A Sacramento federal jury on Tuesday convicted 37-year-old Mihran Melkonyan on 26 counts of wire and mail fraud related to an international hacking operation that enabled cyber criminals to steal hundreds of thousands of dollars from American Express cardholders.
Melkonyan, of Sacramento, was initially charged in a March 2014 criminal indictment with 23 counts of fraud related to what prosecutors depicted as a scheme to defraud more than 20,000 American Express account holders by making bogus charges to their accounts. A superseding indictment handed down the following-year accused Melkonyan and his co-defendants of participating in a large-scale scam that affected over 119,000 cardholders in all, bringing the grand total of counts against him to 26.
A jury convicted Melkonyan on all counts Tuesday after a single day of deliberation, the Sacramento Bee reported afterwards. He’s scheduled to be sentenced on May 5.
Prosecutors argued in court that Melkonyan and two Russian co-defendants made off with upwards of $400,000 through a scam in which they established dozens of bogus online businesses that were then used to place false charges against the compromised cardholders. Notably prosecutors said the hackers acquired academic transcripts from a Sacramento-area high school and used the students’ compromised information to establish fake businesses utilized during the course of the scheme.
“The purpose of the scheme was to obtain money from credit card holders, credit card companies and third-party credit card payment processors by charging individuals’ credit cards without their permission or knowledge for goods and services that were not provided,” prosecutors alleged in 2015.

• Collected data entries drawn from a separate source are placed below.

Simulation summary

trigonal ZrTi$_{3}$C$_{2}$ [P$\bar{3}$m1]
functional: r2SCAN
density: 4.99 g/cm³
energy above competing phases: 78 meV/atom
cohesive energy: 6.50 eV/atom
states at Fermi level: 0.55 per eV per atom

triclinic Sr$_{2}$Sc$_{2}$B$_{4}$O$_{11}$ [P$\bar{1}$]
functional: HSE06
calculated least direct gap: 5.97 eV

Ti5As3 [P4/mmm]
functional: the learned potential PET-MAD, at its own relaxed structure and not DFT's
volume in a learned potential, at its own relaxed structure: 16.50 Å³ per atom
formation energy in a learned potential, at its own relaxed structures: -0.928 eV per atom
energy above rivals in a learned potential, at its own relaxed structures: 109 meV per atom

monoclinic Cu$_{4}$I$_{3}$Br (001) surface [Pm]
functional: r2SCAN
surface energy: 0.03 J/m2

tetragonal SnS$_{2}$ [P4$_{2}$/nmc]
functional: r2SCAN+rVV10
magnetic moment: 0.00 μB/atom

cubic V$_{6}$InSn [Pm$\bar{3}$]
functional: PBEsol
magnetic moment: 0.00 μB/atom

rhombohedral Ba$_{3}$(BO$_{3}$)$_{2}$ [R$\bar{3}$c]
functional: HSE06
calculated band gap: 6.02 eV

rhombohedral Zn$_{2}$Sb$_{2}$Te$_{5}$ [R$\bar{3}$m]
functional: HSEsol
volume: 30.6 Å³/atom

tetragonal Fe$_{2}$NiCu [P4/mmm]
functional: r2SCAN
density: 8.48 g/cm³
energy above competing phases: 75 meV/atom
cohesive energy: 4.45 eV/atom
states at Fermi level: 0.55 per eV per atom

triclinic RuSiO$_{4}$ [P1]
functional: r2SCAN
largest atomic moment: 1.04 μB
magnetisation: 0.00 T
size of the spin polarisation at Fermi level: 0.00 %

monoclinic Al$_{2}$TaO$_{5}$ [P2$_{1}$/c]
functional: r2SCAN
volume: 9.9 Å³/atom

hexagonal FeRu (10$\bar{1}$0) surface [P6$_{3}$/mmc]
functional: r2SCAN
surface energy: 2.53 J/m2

Cu2MgSSiTe3 [Cm, monoclinic]
functional: r2SCAN+rVV10
formation energy: -0.42 eV/atom

trigonal InAlSn$_{3}$N$_{4}$ [P3m1]
functional: r2SCAN+rVV10
volume: 16.5 Å³/atom

α-MoSi$_{2}$ (101) surface [I4/mmm]
functional: r2SCAN
work function: 5.07 eV
experiment: MoSi2 (I4/mmm): work function = 4.73 eV

monoclinic CoSiTe$_{4}$ [P2$_{1}$]
functional: r2SCAN+rVV10
volume: 26.5 Å³/atom

monoclinic Y$_{2}$MoN$_{3}$ [C2/m]
functional: r2SCAN
density: 6.78 g/cm³
energy above competing phases: 19 meV/atom
cohesive energy: 6.22 eV/atom
states at Fermi level: 0.06 per eV per atom

triclinic NiCo$_{2}$SnO$_{6}$ [P$\bar{1}$]
functional: r2SCAN+U+rVV10
density: 6.32 g/cm³
energy above competing phases: 97 meV/atom

tetragonal Co$_{5}$Pd$_{3}$ [P4/mmm]
functional: r2SCAN
volume: 12.5 Å³/atom

monoclinic La$_{12}$TiCo$_{6}$ [Cm]
functional: r2SCAN
formation energy: 0.06 eV/atom

NbMoFeRu3ZnSn [P4/nmm], (100) surface
functional: PBEsol
surface energy: 2.24 J/m2

orthorhombic LiAgFeNbO$_{5}$ [Pca2$_{1}$]
functional: r2SCAN
magnetic moment: 0.00 μB/atom

cubic La$_{5}$Ru$_{3}$In$_{2}$ [I2$_{1}$3]
functional: r2SCAN
shear modulus: 11 GPa
Young's modulus: 32 GPa

rhombohedral Ti$_{2}$Mn$_{3}$Si [R$\bar{3}$m]
functional: r2SCAN
formation energy: -0.37 eV/atom

hexagonal CaMn$_{3}$Au$_{2}$ [P6/mmm]
functional: r2SCAN
magnetic moment: 0.66 μB/atom

trigonal Cs$_{3}$Sb$_{2}$Br$_{9}$ (10$\bar{1}$3) surface [P$\bar{3}$m1]
functional: r2SCAN
surface energy: 0.10 J/m2

cubic Sc$_{2}$Fe$_{3}$Si$_{3}$ [Im$\bar{3}$m]
functional: r2SCAN
largest atomic moment: 2.08 μB
magnetisation: 0.51 T
size of the spin polarisation at Fermi level: 50 %
lead of parallel spins over the best other order: 39 meV per magnetic atom

orthorhombic Al$_{3}$BC$_{3}$ [Pnma]
functional: HSE06
calculated least direct gap: 2.65 eV

monoclinic RuNF$_{2}$ [P2$_{1}$/c]
functional: r2SCAN+rVV10
magnetic moment: 0.00 μB/atom

monoclinic LiMg$_{2}$Si$_{4}$N$_{7}$ [P2$_{1}$]
functional: GW (G₀W₀@r2SCAN)
calculated band gap: 6.63 eV

hexagonal Au$_{2}$IrO$_{3}$ [P6/mmm]
functional: r2SCAN
density: 11.73 g/cm³
energy above competing phases: 324 meV/atom
cohesive energy: 3.94 eV/atom
states at Fermi level: 0.32 per eV per atom

hexagonal Be$_{7}$B$_{2}$C$_{3}$ [P6$_{3}$mc]
functional: r2SCANh
formation energy: -0.16 eV/atom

“Using the fictitious business entity names, the defendants established merchant accounts with credit card providers, such as American Express, Inc., and used the services of a third-party credit card payment processor, such as PayPal, Inc.,” the indictment alleged. “The defendants charged the accounts of credit card holders using the merchant accounts and third-party payment processors without the permission or the knowledge of the credit card account holders.”